■ **About this exercise**: Every line from the beginning of the records below up to the one holding "Zn$_4$(NH$_2$)$_2$ClF$_5$ & Pm" should be quoted exactly; leave out the rest.

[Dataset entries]
crystal & space group & case & method & remark & result & measured \\
\hline
SrGdSiN$_3$ & Cmce & - & HSE06 hybrid DFT & - & calculated energy gap 3.06 eV & - \\
Zn$_4$(NH$_2$)$_2$ClF$_5$ & Pm & - & r2SCAN meta-GGA & - & calculated density 3.47 g/cm³; energy above the convex hull of competing phases 35 meV per atom; cohesive energy of the solid 3.41 eV atom⁻¹ & - \\
Cs$_6$Cu$_{12}$ScTi$_2$Mo$_2$ReTe$_8$Se$_{12}$S$_4$ & Pm & neutral Cu vacancy, Cu-rich conditions & r2SCAN meta-GGA & - & formation energy E$_f$ 0.65 eV & - \\
Ta2ReZn & Fm-3m & (311) surface & DFT (PBEsol) & - & electron work function 4.56 eV & - \\
Ba3Pd(PF6)8 & Amm2 & - & HSE06+D3 & - & net spin moment 0.00 Bohr magnetons per atom & - \\
Pb$_{16}$PdZr$_4$Ti$_{11}$O$_{48}$ & I4mm & - & r2SCANh & - & calculated energy gap 2.29 eV & - \\
BeB12H12 & C2/c & - & HSEsol & - & calculated E$_g$^dir 7.03 eV; calculated density 0.89 g/cm³; energy above the convex hull of competing phases -101 meV per atom & - \\
Ti$_7$Sn$_{16}$TeO$_{48}$ & Cmmm & - & HSE06 hybrid DFT & - & calculated fundamental gap including spin–orbit effects 1.89 eV; calculated density 6.22 g/cm³; energy above the convex hull of competing phases 57 meV per atom & - \\
Sc$_2$Os & I4/mmm & - & r2SCAN, Reuss's bound at 300 K & - & r2SCAN Reuss-averaged bulk modulus at room temperature 69.0 GPa & - \\
NiTi$_{11}$O$_{24}$ & Pmma & - & r2SCAN meta-GGA & - & cell volume per atom 10.3 Å3/atom & - \\
Co$_{16}$Si$_{15}$P & R3 & - & r2SCAN meta-GGA & - & shear modulus 129 GPa; tensile modulus 329 GPa & - \\
La$_3$YO$_5$Te & P3m1 & - & r2SCAN meta-GGA & - & enthalpy of formation -3.43 eV atom⁻¹ & - \\
Sc2CoAs & Pmmn & - & r2SCAN meta-GGA & - & calculated density 4.84 g/cm³; energy above the convex hull of competing phases 113 meV per atom; cohesive energy of the solid 4.74 eV atom⁻¹; N(E$_F$) 0.34 per eV per atom & - \\
Rh$_5$In$_6$ & Immm & - & r2SCAN meta-GGA & - & net spin moment 0.00 Bohr magnetons per atom & - \\
hexagonal GeO$_2$ & - & - & DFT-LDA & - & calculated density 4.48 g/cm³; energy above the convex hull of competing phases 143 meV per atom & density = 4.228 g/cm³ (hexagonal, α-quartz type) \\
CrTa$_2$O$_8$ (100) surface & Pnma & NSP calculation & r2SCAN meta-GGA & - & valence band maximum below the vacuum level 7.82 eV & - \\
Ti$_3$C (10$\bar{1}$3) surface & P$\bar{3}$m1 & - & DFT (PBEsol) & - & E$_{surf}$ 2.22 J/m^2 & - \\
Sc$_2$Mo$_3$N$_6$ & P6$_3$/mcm & - & r2SCAN meta-GGA & - & calculated energy gap 0.23 eV & - \\
Na$_2$Ba$_4$C$_{12}$H$_7$ (0001) surface & P$\bar{3}$m1 & - & r2SCAN+rVV10 & - & E$_{surf}$ 0.31 J/m^2 & - \\
Cr$_3$Se$_4$ & Fd$\bar{3}$m & - & r2SCAN meta-GGA & - & bulk elastic modulus 76 GPa & - \\
SrAgSF & P4/nmm & - & r2SCAN+rVV10 & - & bulk elastic modulus 69 GPa & - \\
ordered Hg$_{0.75}$Cd$_{0.25}$S & I$\bar{4}$2m & - & derived from HSE06, and from the study of doping limits (r2SCAN+rVV10, against HSE06's band edges) & - & Fermi energy range ΔE$_F$ between the two doping limits 1.67 eV & - \\
CaIn$_2$S$_4$ & Cccm & - & r2SCAN meta-GGA & - & calculated density 3.86 g/cm³; energy above the convex hull of competing phases 41 meV per atom; cohesive energy of the solid 3.88 eV atom⁻¹ & CaIn2S4 (spinel, Fd-3m): density = 4.1 g/cm³ \\
orthorhombic LaScO$_3$ & Pnma & - & HSE06 hybrid DFT & - & calculated energy gap 5.86 eV & band gap = 6.0 eV (onset of optical conductivity) \\
CaIrZn (001) surface & Cmcm & - & r2SCAN meta-GGA & - & electron work function 3.64 eV & - \\
In4Al2O9 & Cmcm & - & r2SCAN meta-GGA & - & calculated density 6.25 g/cm³; energy above the convex hull of competing phases 31 meV per atom; cohesive energy of the solid 5.13 eV atom⁻¹ & - \\
Mg$_2$TiO$_4$ & P4$_1$22 & - & DFT (PBEsol) & - & shear modulus 72 GPa; tensile modulus 187 GPa & - \\
PdV2O6 & P-1 & - & r2SCAN+U+rVV10 & - & shear modulus 18 GPa; tensile modulus 45 GPa & - \\
LaInS$_2$ & P6$_3$/mmc & - & HSE06 hybrid DFT & - & calculated energy gap 1.95 eV & - \\
DyZnAsO & R$\bar{3}$m & - & HSE06 hybrid DFT & 4f levels left out & calculated E$_g$^dir 1.43 eV; calculated fundamental gap including spin–orbit effects 1.24 eV & - \\
SiTe2 & P21/c & - & HSE06 hybrid DFT & - & calculated energy gap 1.53 eV & - \\
Zr$_{37}$N$_{38}$ & R$\bar{3}$ & - & r2SCAN meta-GGA & - & cell volume per atom 12.2 Å3/atom & - \\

Calculated properties

## AgCo/alumina gate stack
r2SCAN results
remark: a learned potential made the glass; this method failed a lab check: effective work function on HfO₂
effective work function: 4.083 eV

## crystalline Nb3TiN4/zirconia gate stack, with 4.5 O/nm² at the interface
r2SCAN results
remark: a learned potential made the glass; this method failed its lab check
effective work function: 4.689 eV

## crystalline HfTaC2/hafnium oxide gate stack, with 4.5 O/nm² at the interface
r2SCAN results
remark: a learned potential made the glass; this method failed its lab check
effective work function: 3.565 eV

## crystalline NbPt/alumina gate stack, with 2 O/nm² at the interface
r2SCAN results
remark: a learned potential made the glass; this method failed its lab check
effective work function: 4.602 eV

## rhodium/alumina gate stack
r2SCAN results
remark: a learned potential made the glass; this method failed a lab check: effective work function on HfO₂
effective work function: 4.894 eV

## crystalline Ir3Pt/hafnium oxide gate stack, with 4.5 O/nm² at the interface
r2SCAN results
remark: a learned potential made the glass; this method failed its lab check
effective work function: 5.709 eV

## crystalline Zr3Cd/alumina gate stack
r2SCAN results
remark: a learned potential made the glass; this method failed its lab check
effective work function: 3.537 eV

## crystalline PtRh/alumina gate stack, with 7 O/nm² at the interface
r2SCAN results
remark: a learned potential made the glass; this method failed its lab check
effective work function: 6.756 eV

## largely disordered HfIr on amorphous HfSiO4 with 7 O/nm² between them
r2SCAN results
remark: a learned potential made the glass; this method failed its lab check
effective work function: 4.220 eV

## HfV/alumina gate stack
r2SCAN results
remark: a learned potential made the glass; this method failed a lab check: effective work function on HfO₂
effective work function: 3.618 eV

## crystalline AlV/zirconia gate stack, with 7 O/nm² at the interface
r2SCAN results
remark: a learned potential made the glass; this method failed its lab check
effective work function: 3.898 eV

## crystalline NbRu/zirconia gate stack
r2SCAN results
remark: a learned potential made the glass; this method failed its lab check
effective work function: 4.026 eV

## MoTl on amorphous ZrO2
r2SCAN results
remark: a learned potential made the glass; this method failed a lab check: effective work function on HfO₂
effective work function: 4.021 eV

## largely disordered TaZn/hafnium oxide gate stack
r2SCAN results
remark: a learned potential made the glass; this method failed its lab check
effective work function: 3.743 eV

## NbOs/alumina gate stack
r2SCAN results
remark: a learned potential made the glass; this method failed a lab check: effective work function on HfO₂
effective work function: 4.319 eV

## crystalline Nb3HfC4/hafnium oxide gate stack, with 7 O/nm² at the interface
r2SCAN results
remark: a learned potential made the glass; this method failed its lab check
effective work function: 3.962 eV

## largely disordered Pt3Y/hafnium oxide gate stack, with 4.5 O/nm² at the interface
r2SCAN results
remark: a learned potential made the glass; this method failed its lab check
effective work function: 5.133 eV

## Bi3W/alumina gate stack
r2SCAN results
remark: a learned potential made the glass; this method failed a lab check: effective work function on HfO₂
effective work function: 4.249 eV

## crystalline Ti3ScN4/hafnium silicate gate stack
r2SCAN results
remark: a learned potential made the glass; this method failed its lab check
effective work function: 3.911 eV

## crystalline tantalum/alumina gate stack
r2SCAN results
remark: a learned potential made the glass; this method failed its lab check
effective work function: 3.829 eV

## crystalline Mo3AlN4/zirconia gate stack, with 7 O/nm² at the interface
r2SCAN results
remark: a learned potential made the glass; this method failed its lab check
effective work function: 4.950 eV

## PtY on amorphous ZrO2
r2SCAN results
remark: a learned potential made the glass; this method failed a lab check: effective work function on HfO₂
effective work function: 3.674 eV

## largely disordered strontium/hafnium silicate gate stack, with 7 O/nm² at the interface
r2SCAN results
remark: a learned potential made the glass; this method failed its lab check
effective work function: 3.532 eV

## crystalline HfAlC2 on amorphous Al2O3 with 7 O/nm² between them
r2SCAN results
remark: a learned potential made the glass; this method failed its lab check
effective work function: 5.135 eV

Calculated properties

PET-OMAD-S (machine-learned potential) gives a (001)-oriented surface of gold (Au) (6.1 Å film) a surface energy of 1.23 J/m2. When Au (fcc, Fm-3m) is measured, the mean surface energy is 1.4 J/m². DFT-PBE gives an AgCu2Sn2(100) slab [C2/m] (11.6 Å film) (remark: doubtful: it includes the strain energy of another functional's geometry) a surface energy of 0.60 J/m2. DFT-PBEsol gives the (110) surface of L10 NiFe [P4/mmm] (5.2 Å film) a surface energy of 2.75 J/m2. vdW-DF2 gives a LaCo2B2(100) slab [I4/mmm] (7.1 Å film) (remark: doubtful: it includes the strain energy of another functional's geometry) a surface energy of 2.03 J/m2. PET-OMAD-S (machine-learned potential) predicts that a (110)-oriented surface of niobium phosphide (NbP) [I41md] (4.7 Å film) has a surface energy of 2.27 J/m2. DFT-PBEsol predicts that the (111) surface of VPt3 [Pm-3m] (11.3 Å film) (remark: doubtful: it includes the strain energy of another functional's geometry) has a surface energy of 2.25 J/m2. LDA (VWN) gives the (111) surface of Co [Fm-3m] (16.0 Å film) (remark: doubtful: it includes the strain energy of another functional's geometry) a surface energy of 2.71 J/m2. Experimentally, Co (Fm-3m) has a mean surface energy of 1.95 J/m² (solid-vapour, near melting point). DFT-PBEsol predicts that a Co3Ni(110) slab [P4/mmm] (6.9 Å film) has a surface energy of 2.86 J/m2. PET-MAD-S 1.6 (machine-learned potential) predicts that the (110) surface of ZnTe [F-43m] (4.4 Å film) has a surface energy of 0.30 J/m2. Measurements on the (110) surface of ZnTe (F-43m) find a surface energy of 0.56 J/m² ((110) face, fracture energy, fracture experiments). DFT-PBEsol predicts that a Ca2SbCl(11-20) slab [P3m1] (9.2 Å film) has a surface energy of 0.50 J/m2. DFT (LDA) gives an ordered Ga0.5Al0.5N(110) slab [P4/mmm] (10.3 Å film) (remark: doubtful: it includes the strain energy of another functional's geometry) a surface energy of 1.55 J/m2. PET-OMat-S (machine-learned potential) gives the (001) surface of TiNiSi2 [Pmmn] (14.5 Å film) a surface energy of 0.98 J/m2. SevenNet-l3i5 (machine-learned potential) predicts that a rock-salt hafnium nitride(001) slab [Fm-3m] (13.5 Å film) has a surface energy of 1.40 J/m2. PET-MAD-S 1.6+D3(BJ) (machine-learned potential) predicts that a CsRbTiF6(11-20) slab [P3m1] (6.0 Å film) has a surface energy of 0.43 J/m2. DFT-PBEsol predicts that a LuHf2Zr(11-20) slab [P-6m2] (8.1 Å film) has a surface energy of 1.73 J/m2. DFT-PBE predicts that a Co2Cu(10-10) slab [P-3m1] (10.7 Å film) (remark: doubtful: it includes the strain energy of another functional's geometry) has a surface energy of 2.60 J/m2. DFT-PBEsol predicts that a rock-salt europium monoxide(110) slab (8.8 Å film) has a surface energy of 1.25 J/m2. DFT-PBE predicts that an Ir2B3(100) slab [C2/m] (5.2 Å film) has a surface energy of 1.63 J/m2. DFT-r2SCAN gives the (100) surface of SrCu2Sb2 [P4/nmm] (6.8 Å film) (remark: doubtful: it includes the strain energy of another functional's geometry) a surface energy of 0.61 J/m2. PBE+D3(BJ) predicts that the (010) surface of MgCdZn2O4 [Cm] (8.3 Å film) (remark: doubtful: it includes the strain energy of another functional's geometry) has a surface energy of 1.33 J/m2. DFT-PBEsol gives an ordered InP0.6Sb0.4(100) slab [Imm2] (8.6 Å film) a surface energy of 0.53 J/m2. DFT-PBEsol predicts that an AgCuIn2S4(100) slab [I-4] (5.6 Å film) has a surface energy of 0.78 J/m2. DFT-PBE predicts that the (101) surface of SrCo2As2 [I4/mmm] (11.3 Å film) has a surface energy of 0.88 J/m2. DFT (LDA) gives a Ta5VC6(100) slab [C2/m] (19.8 Å film) a surface energy of 1.72 J/m2. DFT-PBE predicts that a HfMoSi(100) slab [Pnma] (10.4 Å film) has a surface energy of 2.90 J/m2. PBE+U predicts that a huebnerite manganese tungstate(001) slab (5.0 Å film) (remark: doubtful: it includes the strain energy of another functional's geometry) has a surface energy of 0.76 J/m2. DFT-PBE gives an anti-rutile dititanium nitride(100) slab (9.8 Å film) (remark: doubtful: it includes the strain energy of another functional's geometry) a surface energy of 2.74 J/m2. SevenNet-0 (machine-learned potential) predicts that a Cs2FI(11-20) slab [R-3m] (4.8 Å film) has a surface energy of 0.05 J/m2. DFT-PBE predicts that a rock-salt yttrium arsenide(001) slab [Fm-3m] (8.7 Å film) has a surface energy of 0.66 J/m2. DFT-r2SCAN predicts that a L12 LaPd3(111) slab [Pm-3m] (7.2 Å film) (remark: doubtful: it includes the strain energy of another functional's geometry) has a surface energy of 1.20 J/m2. PET-OMAD-S (machine-learned potential) predicts that a (111)-oriented surface of calcium chloride (CaCl2) [Fm-3m] (11.5 Å film) has a surface energy of 0.18 J/m2. vdW-DF-C09 gives the (010) surface of BaSbCl [Cc] (5.3 Å film) (remark: doubtful: the cells may differ in a second way, such as a distortion that only some of them made, so their differences needn't come from the stated change) a surface energy of 0.06 J/m2.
According to PBEsol, the (110) surface plane of CsCl-type CsH (5.4 Å film) (remark: doubtful: it includes the strain energy of another functional's geometry) has a surface energy of 0.17 J/m^2.
According to PET-MAD-S 1.6 (machine-learned potential), the (11-20) surface plane of hexagonal GaSe (space group P6_3/mmc) (13.4 Å film) has a surface energy of 0.17 J/m^2.
According to rSCAN, the (110) surface plane of tetragonal ordered K0.5Na0.5H (space group P4/mmm) (10.3 Å film) (remark: doubtful: it includes the strain energy of another functional's geometry) has a surface energy of 0.10 J/m^2.
At the PET-MAD-S 1.6 (machine-learned potential) level, the (11-20) surface of In2AlAsSb2 (space group P3m1) (4.4 Å film) shows a surface energy of 0.40 J/m^2.
According to PBEsol, the (110) surface plane of orthorhombic CoNiB2 (space group Amm2) (6.2 Å film) has a surface energy of 2.10 J/m^2.
At the r2SCAN+D4 level, the (11-20) surface of MgCdS2 (space group P3m1) (8.1 Å film) shows a surface energy of 0.61 J/m^2.
According to PBE, the (001) surface of NiO (space group Fm-3m) (12.6 Å film) (remark: not the ground state; doubtful: the run may have ended in a false, metastable or unconverged electronic or spin state) has a surface energy of 0.67 J/m^2.
At the SevenNet-0 (machine-learned potential) level, the (010) surface plane of orthorhombic ordered Sn0.5Si0.5O2 (space group Cmmm) (12.9 Å film) shows a surface energy of 1.05 J/m^2.
According to SevenNet-0 (machine-learned potential), the (11-20) surface plane of trigonal Hf2TiCN2 (space group P3m1) (9.5 Å film) has a surface energy of 2.45 J/m^2.
According to MACE-MPA-0 (machine-learned potential), the (11-20) surface plane of rhombohedral NiAgAl2 (space group R3m) (4.3 Å film) has a surface energy of 1.13 J/m^2.
At the PBE level, the (001) surface of BaLa2ZrO6 (space group P21/c) (6.0 Å film) (remark: doubtful: it includes the strain energy of another functional's geometry) shows a surface energy of 0.81 J/m^2.
At the PBE level, the (11-20) surface plane of rhombohedral CoAl (space group R-3m) (6.8 Å film) shows a surface energy of 1.85 J/m^2.
At the PET-OMat-S (machine-learned potential) level, the (001) surface of CoNiSi2 (space group P21) (4.5 Å film) shows a surface energy of 1.27 J/m^2.
At the PET-OMat-S (machine-learned potential) level, the (101) surface of Co2NiSi6 (space group I4/mmm) (11.1 Å film) shows a surface energy of 1.57 J/m^2.
At the PBE level, the (11-20) surface of InAlN2 (space group P3m1) (10.0 Å film) shows a surface energy of 1.26 J/m^2.
At the MACE-MPA-0 (machine-learned potential) level, the (010) surface plane of monoclinic ordered Ta0.5Nb0.5P (space group Pc) (9.4 Å film) shows a surface energy of 1.99 J/m^2.
At the BLYP level, the (11-20) surface of WMoC2 (space group P-6m2) (7.2 Å film) (remark: doubtful: it includes the strain energy of another functional's geometry) shows a surface energy of 2.98 J/m^2.
According to PBE, the (001) surface plane of orthorhombic SrMgO2 (space group Pnma) (5.7 Å film) has a surface energy of 0.91 J/m^2.
According to r2SCAN, the (101) surface plane of tetragonal KNi2S2 (space group I4/mmm) (7.3 Å film) (remark: doubtful: it includes the strain energy of another functional's geometry) has a surface energy of 0.41 J/m^2.
At the WC level, the (10-10) surface plane of hcp Ag (space group P6_3/mmc) (7.4 Å film) (remark: doubtful: it includes the strain energy of another functional's geometry) shows a surface energy of 1.02 J/m^2. In the lab, Ag (Fm-3m) shows a mean surface energy of 1.14 J/m² (crystal-vapour).
According to LDA, the (100) surface plane of orthorhombic HfZr5Au2Ag (space group Fmm2) (9.2 Å film) (remark: doubtful: it includes the strain energy of another functional's geometry) has a surface energy of 2.12 J/m^2.
According to EAM (force field), the (10-10) surface plane of trigonal Al2Cu (space group P-3m1) (12.3 Å film) has a surface energy of 1.24 J/m^2.
At the MACE-MPA-0 (machine-learned potential) level, the (11-20) surface plane of trigonal HfMoCN (space group P3m1) (7.5 Å film) shows a surface energy of 2.07 J/m^2.
At the LDA level, the (010) surface plane of orthorhombic Ba2Sn (space group Pnma) (5.7 Å film) (remark: doubtful: it includes the strain energy of another functional's geometry) shows a surface energy of 0.58 J/m^2.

■ **Answer section**:
crystal & space group & case & method & remark & result & measured \\
\hline
SrGdSiN$_3$ & Cmce & - & HSE06 hybrid DFT & - & calculated energy gap 3.06 eV & - \\
Zn$_4$(NH$_2$)$_2$ClF$_5$ & Pm & - & r2SCAN meta-GGA & - & calculated density 3.47 g/cm³; energy above the convex hull of competing phases 35 meV per atom; cohesive energy of the solid 3.41 eV atom⁻¹ & - \\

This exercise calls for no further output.